According to NFL statistical website PFF.com, of the six rookie safeties who took part in at least 25% of their teams defensive plays, Bucannon graded out a distant sixth, behind Tre Boston of Carolina (5.6), Pryor (3.3), Bears rookie Brock Vereen (-0.8), Pierre Warren of the Saints (-1.5), Green Bay’s HaHa Clinton-Dix (-2.4) and then there was Bucannon (-12.4). While PFF’s numbers are far from scientific, they are reliable enough at this point that several outlets have cited the use of their data by player agents as well as some NFL head coaches and front offices in contract negotiations and player evaluation. That fact alone lends more credence to PFF data than some fans may be willing to accept.
Perhaps the most concerning aspect of PFF’s evaluation of Bucannon is the fact that his overall score placed him not only last among rookies, but 80th out of 85 NFL safeties this season, coupled with the fact that rather than showing progress, the youngster regressed over the season’s final six games. A look at the Cardinals final three regular season games and round one playoff loss show Bucannon earning four of his seven total negative grades on the season with each one being slightly worse than the week before. Pryor on the other hand was credited an average or above average rating in all but one contest, the Jets’ week four matchup against the Detroit Lions.
Neither player was regarded as being particularly strong against the pass and both were exploited throughout the season. Pryor of course faced fewer opportunities as opposing quarterbacks had little reason to throw away from Jets cornerbacks. As a result, he had just 19 passes thrown to a receiver in which the primary defender. The result was a 78.9% completion percentage as quarterbacks connected on fifteen of those attempts. Bucannon on the other hand was targeted 51 times, 43 of which resulted in a completion. The 84.3% completion percentage would rank Bucannon dead last in the NFL among safeties who played at least 450 snaps.
Against the run, each player’s supposed strong suit, Pryor earned an overall positive grade of 2.6, while Bucannon finished up at -6.4, again placing him 80th among NFL safeties, and last among rookies.

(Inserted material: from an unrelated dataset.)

ML estimates for real and hypothetical materials

Within ML-DFT (r2SCAN), PdSn on CdZnTe2(110) is found to have a γ<sub>int</sub> of 0.77 J m-2. Within ML-DFT (r2SCAN), GaAs(100) covered by HfNi<sub>2</sub>Ga is found to have a γ<sub>int</sub> of 0.70 J m-2. AlGaN<sub>2</sub>(0001) covered by AuCu was studied in ML-DFT (r2SCAN), where its γ<sub>int</sub> equals 1.37 J m-2. Within ML-DFT (r2SCAN), AlSb(001) covered by CoSi is found to have a γ<sub>int</sub> of 1.54 J m-2.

So while both players are still in the infancy of their NFL careers, a side by side comparison of the two struggling rookies and their on-field results may give some Jets fans pause in the assumption that simply having Bowles present will be a quick-fix for Pryor. However, the overall success of Bowles’ secondary despite Bucannon’s struggles should mean no shortage of optimism for a defense that added a pair of shutdown corners that will allow Bowles to make the Jets defense a safe bet to be blitz-happy once again.